Derry is renowned for its historic shirt factories that functioned from the late 19th century with over 30 factories by 1903 and 7,000 women and girls in employment. Derry was a world leader in shirt manufacturing supplying the UK, countries throughout Europe and other British colonies. The assembly line approach to shirt making was dominated by the year 1900, with each worker specialising in a particular area of production. A shirt was now produced on average every two minutes. During this process, one shirt had journeyed through a total of eight workers with one collar alone requiring the skills of six workers. At the peak of shirt production in the City, in 1926 the city had 44 shirt factories employing some 8,000 of the 45,000 population. The industry provided predominantly female employment, holding a special place with the Derry people, most locals had a family member that had worked their days in the factories, many had several aunts and grandmothers on the production line.
There were three main shirt factories in Derry, The Star Factory which have been converted into modern day apartment complex, The Rosemount Factory which has been commercialised in recent years and also the famous Tillie & Henderson Factory which was once the largest shirt factory in the world with 19,000 square feet of factory space. These colossal sized 6 floored, red-bricked buildings dominated the landscape of the west bank that runs along the River Foyle.

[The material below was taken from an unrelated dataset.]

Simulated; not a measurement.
{"formula": "Fr2U3S8", "space_group": "C2/m", "property": "electric field gradients and quadrupole couplings", "method": {"name": "r²SCAN+rVV10", "program": "dft", "known_error": "In our tests on 74 crystals, none a known magnet or with a U, 83 quadrupole couplings lay typically 10% from the measured ones, but small ones can be far off, and in four salts with nearly degenerate d orbitals Fe's Mössbauer splittings were mostly 1.6 to 3 times too large."}, "notes": ["The gradients are for atoms at rest. Vzz is the tensor's principal value of largest size. A coupling is the size of eQVzz/h, for the isotope's tabulated quadrupole moment Q (Stone, IAEA, INDC(NDS)-0833, 2021). A site's number counts its element's sites in the structure's order.", "Spin–orbit coupling is left out, which can move the gradients at and beside U. In our tests it moved some heavy elements' by next to nothing, and Bi's in Bi₂Se₃ by over half.", "We haven't compared a gradient at Fr with measurement, so the known error doesn't cover it.", "The remaining notes are on the crystal's structure and ground state.", "Nearly all the compounds of Fr from which the hull is built are copies of like elements' compounds, so a missing competing phase is likelier than usual.", "A partly filled 5f shell has several states in r²SCAN, and a calculation can end in one that is up to 0.1 eV per atom above the lowest, with another gap and another ranking of the magnetic orders.", "The ground state's moments on uranium are the spins alone, without the orbital moments that spin–orbit coupling brings. The real moments on uranium, and their order, may be quite different, or they may vanish.", "r²SCAN puts the filled 5f levels of uranium too high and the empty ones too low, so the real gap may be much wider than r²SCAN's.", "The ground state's two gaps alone don't show whether spin–orbit coupling has inverted the bands.", "r²SCAN+rVV10 can choose the wrong magnetic order, or give one to a crystal that really has none."], "caution": "Some of these results are doubtful; see the notes after them.", "structure": {"cell": {"a": 16.786, "b": 8.115, "c": 6.949, "beta": 107.43}, "sites": [["Fr", "4i", 0.2678, 0, 0.8325], ["U", "2a", 0, 0, 0], ["U", "4h", 0, 0.2587, 0.5], ["S", "4i", 0.0869, 0, 0.3932], ["S", "4i", 0.4031, 0, 0.5329], ["S", "8j", 0.0854, 0.2237, 0.883]], "relaxed_in": "r²SCAN+rVV10", "starting_structure": "a guess, made by putting other elements into another crystal's structure, with its cell estimated from like compounds, by learned potentials and a fit to DFT's volumes"}, "values": {"sites": {"Fr": {"Vzz_1e21_V_per_m2": -20.3, "asymmetry": 0.25}, "U1": {"Vzz_1e21_V_per_m2": null}, "U2": {"Vzz_1e21_V_per_m2": null}, "S1": {"Vzz_1e21_V_per_m2": -0.82, "asymmetry": 0.94, "isotope": "33S", "quadrupole_coupling_size_MHz": 1.38, "highest_NQR_line_MHz": 0.784}, "S2": {"Vzz_1e21_V_per_m2": 0.63, "asymmetry": 0.91, "isotope": "33S", "quadrupole_coupling_size_MHz": 1.06, "highest_NQR_line_MHz": 0.598}, "S3": {"Vzz_1e21_V_per_m2": -1.21, "asymmetry": 0.41, "Vzz_axis": "at 80° to its shortest bond (to U)", "isotope": "33S", "quadrupole_coupling_size_MHz": 2.02, "highest_NQR_line_MHz": 1.04}}}, "ground_state": {"method": "r²SCAN+rVV10", "program": "dft", "energy_above_hull_meV_per_atom": 31, "magnetic_order": "antiferromagnetic"}, "notes_on_the_results": {"notes": ["In 10²¹ V/m², Vzz comes out as +29.3 (asymmetry 0.52) at U1 and +10.8 (asymmetry 1.00) at U2. That isn't given as a value, since the f shell may be partly filled, and this calculation can't be relied on for which of its orbitals are filled.", "By Löwdin's projections, S1's p orbital along the axis of Vzz holds 1.53 electrons, and the two across it 1.51 each on average; S2's p orbital along the axis of Vzz holds 1.55 electrons, and the two across it 1.50 each on average; S3's p orbital along the axis of Vzz holds 1.57 electrons, and the two across it 1.50 each on average. These counts move charge from anions to cations, so they compare only between sites with like neighbours, and to about 0.03 electron. In our tests an imbalance of under 0.2 electron followed the gradient poorly.", "The gradients are those of the magnetic state, whose order, uneven filling of the orbitals or slight distortion can give a site a gradient or an asymmetry that the structure's symmetry forbids. Where it makes a site's atoms differ, the largest is given. Vzz runs from −0.82 to −0.75 at S1, from −0.59 to +0.63 at S2 and from −1.21 to −1.12 at S3. An NQR line leaves out the hyperfine field of that order, which would split it.", "Where the asymmetry is near 1, Vzz's sign and axis say little."]}, "run_times": {"this_property": ["r²SCAN+rVV10 single point with electric field gradients (26 atoms, 48 k-points, spin-polarised): 14 min on 16 vCPUs (Intel Xeon).", "r²SCAN+rVV10 single point (26 atoms, 48 k-points, spin-polarised): 11 min on 16 vCPUs (Intel Xeon).", "Together these used 6.6 vCPU-hours."]}}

This year, on the 22nd of August 2019, we seen a beautiful memorial dedicated to the Factory Girls of Derry that was designed by Joe Campbell and the UV Arts team which is currently displayed in the Craft Village within Derry’s iconic City Walls which is a must-see when coming to Derry. This is such a beautiful piece of art dedicated to the women of Derry that is reflecting on the heritage of the local people and capturing the true essence of how far Derry has come.